PAGE EXCERPT:
▼▼▼

5 Practical Tips for Building a Successful Corporate Budget

Are you thinking about your budget for next year? If not, it may be something to consider. Creating an intentional plan that puts your money to work is one of the most important things you can do to ensure financial success for your growing company. A strategic budget puts you in the driver’s seat and positions you to accomplish your goals, maintain healthy assets, and weather unexpected challenges successfully.

If building a corporate budget sounds intimidating to you – or you just need a little help with the process – you’re in the right place. Now is the perfect time to begin crafting next year’s budget, and we’ve got 5 tips to help you move forward with confidence.

But first, let’s start with a quick look at budgeting strategy.

Top-Down vs Bottom-Up Budgeting

Most corporate budget strategies fall into one of two categories: top-down or bottom-up. Let’s take a look at how each of these works:

  • Top-Down Budgeting – A top-down budget takes a high-level look at strategic business goals, and then structures the budget around those goals. It typically doesn’t go into a lot of granular detail, but it does look at what meaningful changes should be made to support business objectives. Top down budgeting is an aspirational approach that prioritizes your future state vision. Here’s an example:

Goal: I want to grow from 10 million to 15 million in revenue this year.

▲▲▲

EXERCISE TASKS:
• a. Using the article on corporate budgeting, answer these questions.
(i) How many tips does the article say it has for the reader?
(ii) Into which two categories do most corporate budget strategies fall?
(iii) What revenue growth is named in the example goal?
• b. List the three things that, according to the article on corporate budgeting, a strategic budget "positions you to" do.

RECORDS SUPPLIED:
▼▼▼

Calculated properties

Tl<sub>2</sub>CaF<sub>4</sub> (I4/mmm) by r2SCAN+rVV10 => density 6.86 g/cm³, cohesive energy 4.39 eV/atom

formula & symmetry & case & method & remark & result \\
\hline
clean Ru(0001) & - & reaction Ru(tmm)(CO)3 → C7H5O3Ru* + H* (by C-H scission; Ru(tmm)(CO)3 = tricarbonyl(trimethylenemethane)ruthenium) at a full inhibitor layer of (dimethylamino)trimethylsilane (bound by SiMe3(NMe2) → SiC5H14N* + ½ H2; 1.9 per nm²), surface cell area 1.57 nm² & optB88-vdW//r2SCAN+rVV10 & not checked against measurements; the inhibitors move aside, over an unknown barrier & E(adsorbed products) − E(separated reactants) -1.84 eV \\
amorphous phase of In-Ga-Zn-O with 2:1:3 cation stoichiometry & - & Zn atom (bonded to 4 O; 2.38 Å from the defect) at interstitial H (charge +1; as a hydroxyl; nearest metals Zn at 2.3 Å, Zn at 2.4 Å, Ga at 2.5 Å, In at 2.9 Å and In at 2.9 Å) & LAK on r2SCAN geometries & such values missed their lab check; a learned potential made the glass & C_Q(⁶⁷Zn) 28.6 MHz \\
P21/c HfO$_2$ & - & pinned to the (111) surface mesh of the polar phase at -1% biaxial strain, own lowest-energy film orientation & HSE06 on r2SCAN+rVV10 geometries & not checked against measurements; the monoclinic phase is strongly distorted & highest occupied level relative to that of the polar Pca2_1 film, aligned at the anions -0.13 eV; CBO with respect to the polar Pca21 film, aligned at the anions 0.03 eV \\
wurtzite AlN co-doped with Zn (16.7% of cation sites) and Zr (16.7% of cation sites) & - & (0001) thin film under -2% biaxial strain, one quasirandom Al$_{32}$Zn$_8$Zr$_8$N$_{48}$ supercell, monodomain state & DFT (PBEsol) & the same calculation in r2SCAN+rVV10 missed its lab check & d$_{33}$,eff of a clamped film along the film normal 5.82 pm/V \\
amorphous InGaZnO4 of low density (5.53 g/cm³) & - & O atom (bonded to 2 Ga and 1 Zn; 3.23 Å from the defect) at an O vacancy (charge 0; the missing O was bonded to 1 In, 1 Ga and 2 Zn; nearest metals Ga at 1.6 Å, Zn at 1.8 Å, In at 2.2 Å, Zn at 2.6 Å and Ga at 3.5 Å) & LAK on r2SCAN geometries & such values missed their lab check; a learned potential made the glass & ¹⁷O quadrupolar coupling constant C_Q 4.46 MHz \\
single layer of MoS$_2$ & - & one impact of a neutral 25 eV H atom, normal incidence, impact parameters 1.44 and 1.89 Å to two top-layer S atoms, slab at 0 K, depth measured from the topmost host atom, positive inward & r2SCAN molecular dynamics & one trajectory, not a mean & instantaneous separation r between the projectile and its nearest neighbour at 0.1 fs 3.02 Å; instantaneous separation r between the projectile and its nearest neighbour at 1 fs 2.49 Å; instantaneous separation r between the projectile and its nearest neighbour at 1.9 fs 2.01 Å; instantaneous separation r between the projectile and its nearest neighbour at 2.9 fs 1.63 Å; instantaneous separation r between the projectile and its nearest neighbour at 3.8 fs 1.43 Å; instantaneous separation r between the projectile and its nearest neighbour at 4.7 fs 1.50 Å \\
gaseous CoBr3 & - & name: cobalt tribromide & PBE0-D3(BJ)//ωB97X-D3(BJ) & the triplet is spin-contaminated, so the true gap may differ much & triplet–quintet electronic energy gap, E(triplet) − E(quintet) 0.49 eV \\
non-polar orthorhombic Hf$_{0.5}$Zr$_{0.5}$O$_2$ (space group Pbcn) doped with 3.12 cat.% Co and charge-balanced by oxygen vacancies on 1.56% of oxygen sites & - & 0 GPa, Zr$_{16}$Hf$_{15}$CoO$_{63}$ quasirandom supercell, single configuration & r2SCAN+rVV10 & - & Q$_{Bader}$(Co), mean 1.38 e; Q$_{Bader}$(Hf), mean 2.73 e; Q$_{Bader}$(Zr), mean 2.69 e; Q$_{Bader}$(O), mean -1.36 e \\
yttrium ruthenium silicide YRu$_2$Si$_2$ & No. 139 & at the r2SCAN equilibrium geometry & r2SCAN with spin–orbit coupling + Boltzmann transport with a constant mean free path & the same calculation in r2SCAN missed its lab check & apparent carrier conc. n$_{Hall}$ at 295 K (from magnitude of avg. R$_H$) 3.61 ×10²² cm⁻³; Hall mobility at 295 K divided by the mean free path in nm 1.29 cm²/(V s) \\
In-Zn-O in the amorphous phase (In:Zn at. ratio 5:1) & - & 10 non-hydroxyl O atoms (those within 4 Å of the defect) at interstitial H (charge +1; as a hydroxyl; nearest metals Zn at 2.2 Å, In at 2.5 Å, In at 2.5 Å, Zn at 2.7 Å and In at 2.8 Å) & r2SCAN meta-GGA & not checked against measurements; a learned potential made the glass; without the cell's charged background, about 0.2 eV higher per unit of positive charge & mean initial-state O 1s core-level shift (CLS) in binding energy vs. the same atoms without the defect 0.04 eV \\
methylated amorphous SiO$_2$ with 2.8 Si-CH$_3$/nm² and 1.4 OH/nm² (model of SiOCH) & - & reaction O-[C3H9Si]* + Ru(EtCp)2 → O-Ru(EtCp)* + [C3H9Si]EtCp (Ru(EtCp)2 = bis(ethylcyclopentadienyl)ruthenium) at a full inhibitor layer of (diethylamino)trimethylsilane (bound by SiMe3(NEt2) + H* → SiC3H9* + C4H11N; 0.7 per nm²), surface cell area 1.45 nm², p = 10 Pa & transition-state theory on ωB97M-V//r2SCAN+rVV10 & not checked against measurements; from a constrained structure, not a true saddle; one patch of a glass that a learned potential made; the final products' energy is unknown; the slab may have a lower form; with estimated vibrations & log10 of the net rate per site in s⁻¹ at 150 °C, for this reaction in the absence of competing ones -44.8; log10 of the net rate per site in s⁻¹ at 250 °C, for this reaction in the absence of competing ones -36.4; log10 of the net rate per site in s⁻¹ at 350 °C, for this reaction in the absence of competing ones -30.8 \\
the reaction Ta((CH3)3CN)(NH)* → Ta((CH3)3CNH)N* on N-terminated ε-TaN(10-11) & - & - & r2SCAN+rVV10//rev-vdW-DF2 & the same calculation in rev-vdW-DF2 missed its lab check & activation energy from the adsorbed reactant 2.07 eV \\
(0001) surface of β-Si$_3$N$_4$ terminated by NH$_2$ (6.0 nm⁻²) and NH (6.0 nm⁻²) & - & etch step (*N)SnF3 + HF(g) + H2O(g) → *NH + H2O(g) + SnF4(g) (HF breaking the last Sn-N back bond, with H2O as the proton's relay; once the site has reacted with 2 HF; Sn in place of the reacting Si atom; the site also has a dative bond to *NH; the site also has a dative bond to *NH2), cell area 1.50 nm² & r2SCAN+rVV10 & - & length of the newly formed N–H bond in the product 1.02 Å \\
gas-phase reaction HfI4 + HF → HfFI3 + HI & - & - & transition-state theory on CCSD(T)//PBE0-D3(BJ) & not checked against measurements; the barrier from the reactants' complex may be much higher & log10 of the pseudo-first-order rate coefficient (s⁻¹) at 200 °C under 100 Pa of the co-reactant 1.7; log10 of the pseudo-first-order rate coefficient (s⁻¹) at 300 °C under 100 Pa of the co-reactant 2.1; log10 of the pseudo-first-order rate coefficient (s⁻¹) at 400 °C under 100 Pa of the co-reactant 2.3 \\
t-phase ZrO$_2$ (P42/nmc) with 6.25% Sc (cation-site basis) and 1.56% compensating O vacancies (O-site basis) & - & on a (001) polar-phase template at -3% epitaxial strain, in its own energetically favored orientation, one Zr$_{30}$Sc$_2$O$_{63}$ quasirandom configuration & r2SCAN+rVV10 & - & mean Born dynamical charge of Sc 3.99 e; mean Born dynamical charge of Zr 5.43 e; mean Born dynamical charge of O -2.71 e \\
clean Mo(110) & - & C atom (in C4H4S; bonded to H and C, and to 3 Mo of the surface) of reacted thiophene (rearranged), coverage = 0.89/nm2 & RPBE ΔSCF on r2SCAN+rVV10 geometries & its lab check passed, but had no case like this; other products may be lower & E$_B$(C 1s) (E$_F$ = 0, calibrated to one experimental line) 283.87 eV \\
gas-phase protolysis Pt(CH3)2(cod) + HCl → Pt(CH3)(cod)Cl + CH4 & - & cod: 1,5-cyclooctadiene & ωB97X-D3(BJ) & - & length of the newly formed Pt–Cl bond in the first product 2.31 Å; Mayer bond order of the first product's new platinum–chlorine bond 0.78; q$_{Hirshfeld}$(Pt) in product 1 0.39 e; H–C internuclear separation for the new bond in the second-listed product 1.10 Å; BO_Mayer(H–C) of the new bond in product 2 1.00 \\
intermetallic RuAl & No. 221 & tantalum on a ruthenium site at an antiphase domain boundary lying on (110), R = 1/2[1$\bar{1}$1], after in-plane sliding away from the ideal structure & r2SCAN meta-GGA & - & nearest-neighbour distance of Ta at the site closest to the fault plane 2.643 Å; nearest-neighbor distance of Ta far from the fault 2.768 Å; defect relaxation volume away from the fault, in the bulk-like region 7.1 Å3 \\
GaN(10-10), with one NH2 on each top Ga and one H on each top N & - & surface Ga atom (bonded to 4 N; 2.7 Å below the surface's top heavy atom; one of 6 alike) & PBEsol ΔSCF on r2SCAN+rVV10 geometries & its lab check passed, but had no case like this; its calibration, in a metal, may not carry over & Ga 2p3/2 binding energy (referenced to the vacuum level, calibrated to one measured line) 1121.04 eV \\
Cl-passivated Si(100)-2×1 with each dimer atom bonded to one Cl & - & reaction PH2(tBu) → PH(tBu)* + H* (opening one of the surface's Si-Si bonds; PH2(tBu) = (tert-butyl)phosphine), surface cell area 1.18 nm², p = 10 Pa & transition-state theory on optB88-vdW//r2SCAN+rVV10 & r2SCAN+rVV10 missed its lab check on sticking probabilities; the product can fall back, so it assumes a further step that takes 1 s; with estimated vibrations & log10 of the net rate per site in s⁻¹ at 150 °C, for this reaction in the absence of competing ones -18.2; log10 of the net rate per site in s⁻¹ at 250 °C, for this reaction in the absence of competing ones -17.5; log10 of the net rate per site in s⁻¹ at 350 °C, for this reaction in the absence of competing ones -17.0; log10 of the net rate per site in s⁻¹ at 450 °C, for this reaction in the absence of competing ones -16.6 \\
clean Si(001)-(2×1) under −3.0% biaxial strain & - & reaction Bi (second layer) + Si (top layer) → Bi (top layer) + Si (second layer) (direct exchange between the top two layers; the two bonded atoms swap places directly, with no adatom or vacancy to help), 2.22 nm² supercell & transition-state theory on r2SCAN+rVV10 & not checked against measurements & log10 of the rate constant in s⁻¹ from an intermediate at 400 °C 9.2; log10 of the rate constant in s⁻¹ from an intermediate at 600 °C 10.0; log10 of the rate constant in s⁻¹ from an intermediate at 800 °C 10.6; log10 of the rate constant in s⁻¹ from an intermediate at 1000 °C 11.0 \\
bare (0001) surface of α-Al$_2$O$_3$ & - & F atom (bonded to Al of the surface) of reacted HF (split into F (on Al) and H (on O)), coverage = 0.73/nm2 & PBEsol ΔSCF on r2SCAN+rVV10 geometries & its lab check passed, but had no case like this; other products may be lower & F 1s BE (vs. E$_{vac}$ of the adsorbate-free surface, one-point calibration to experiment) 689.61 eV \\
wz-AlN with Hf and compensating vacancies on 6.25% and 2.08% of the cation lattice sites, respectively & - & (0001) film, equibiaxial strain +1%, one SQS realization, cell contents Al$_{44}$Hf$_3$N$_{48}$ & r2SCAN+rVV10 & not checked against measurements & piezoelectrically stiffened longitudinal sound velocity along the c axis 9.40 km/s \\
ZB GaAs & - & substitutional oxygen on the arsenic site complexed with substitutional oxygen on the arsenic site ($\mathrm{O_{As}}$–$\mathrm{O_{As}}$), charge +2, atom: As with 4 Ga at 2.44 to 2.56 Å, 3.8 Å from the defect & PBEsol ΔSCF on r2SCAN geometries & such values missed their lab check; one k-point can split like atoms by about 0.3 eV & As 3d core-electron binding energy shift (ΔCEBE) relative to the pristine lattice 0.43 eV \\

▲▲▲

SOLUTIONS PER TASK:
• a.
(i) 5
(ii) Top-down and bottom-up
(iii) From 10 million to 15 million

• b.
- Accomplish your goals
- Maintain healthy assets
- Weather unexpected challenges successfully